When I sit in the lobby of a local memory-care facility, I see people and sometimes I don’t know if they are residents or visitors. When I first saw Virginia, I thought she was visiting someone. She was well kept and had a radiating smile. She’s probably in her 80’s and has a Betty White kind of look (turns out she’s also takes pride in being a little devilish like Betty – lol).
As I started talking with her, she told me she had come down stairs to hear the music that was going to be played. I noticed that we were sitting next to a piano so that made perfect sense. As we sat there, employees started helping other residents gather in the activities room across from the lobby. I quickly realized that the music would be played there. Virginia, however, had not figured this out even after music could be heard.
As I prepared to leave for my meeting, I mentioned to Virginia that I believed she should join the others where the music was coming from. She thanked me and headed over to the room.
The following week when I entered the facility, I immediately saw Virginia sitting in a comfortable chair. I joined her and said hello. She lit up and said good morning to me. I started some small talk by mentioning the wonderful 80 degree weather we were experiencing in January. She acknowledged my comment with a smile. I then mentioned how the east coast was having some horrible snow storms.
The mention of the east coast immediately prompted her to tell me about how “her man” is dying back in New York. Rather than discussing an emotional situation, I attempted to redirect by asking her if she was from New York. She quickly told me she is from Pennsylvania but she had spent some time in New York where she met “her man who is dying”. She then looked up and saw a shuttle bus out front and said, “I wonder if they will drive me to New York?”
I could tell that she was getting emotional but she didn’t cry. I wasn’t sure what to say or do, so I just listened to her talking about how she missed him and hoped that he would be OK. I tried to comfort her by telling her to remember the good times they had together. I don’t think she heard me.
I then told her goodbye and I started making my way towards the exit. As I was walking away, she thanked me for talking with her. That was nice.
This last week, I was purposely looking for Virginia when I visited the facility. I didn’t see her on my first visit, and this disappointed me. On my second visit that week, I saw her asleep in the comfortable chair. Across from her was a gentleman that was also snoozing. I sat between them but did not wake them.
Virginia soon stirred. I said, “Hello Virginia. My name is Mike”. She seemed confused. I’m not sure if she was surprised that I know her name or if she was still sleepy. Without me saying anything, she instantly started talking about Dr. Bill (the previous week she did not use his name and only referred to him as “her man”) back in New York. She was visibly upset because Dr. Bill is dying and she misses him. This time she started crying. At some point, she also mentioned that she misses her children. From the tone in her voice, I felt like she believed them to be deceased but they might not be. In either case, I think she’s lonely.

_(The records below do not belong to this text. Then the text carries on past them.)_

| Crystal | Space group | Theory | Intrinsic resistivity at 300 K [uOhm cm] |
|---|---|---|---|
| Al8 C10 Y3 Zr1 | R-3m | ML-r2SCAN meta-GGA | 33.6 |
| Ca2 Ge3 | Cmcm | ML-r2SCAN meta-GGA | 55 |
| C2 S2 Tl1 Zr3 | R-3m | ML-PBEsol + SOC | 34.5 |
| As4 Na1 Nb3 Sb4 Zr4 | R3m | ML-GGA-PBEsol | 66 |
| Au1 Zn1 | Pm-3m | ML-r2SCAN meta-GGA | 9.4 |
| S2 Sn3 Te1 | P-3m1 | ML-r2SCAN meta-GGA | 84 |
| Au1 Ba1 Sb1 | P4/mmm | ML-GGA-PBEsol | 57 |
| C2 Hf2 In1 Ti1 | P6_3/mmc | ML-r2SCAN meta-GGA | 15.1 |
| Hg2 In1 La1 Sc1 Y1 | P2_1/m | ML-r2SCAN meta-GGA | 112 |
| Co4 Si2 Zr3 | P-62m | ML-GGA-PBEsol | 80 |
| Ga1 Hf6 Pb1 | Fm-3m | ML-PBEsol + SOC | 69 |
| TaB2 | P6/mmm | ML-r2SCAN meta-GGA | 10.9 |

I tried to switch the conversation to her children. When I asked their names, she hesitated before she was able to answer me. She then immediately switched back to Dr. Bill. When she talks about Dr. Bill, it is so real that I want to fly her back to New York. I want to help her see him before he passes. But then I remember that Dr. Bill has likely been dead for years.
I sure hope Virginia’s children visit her soon.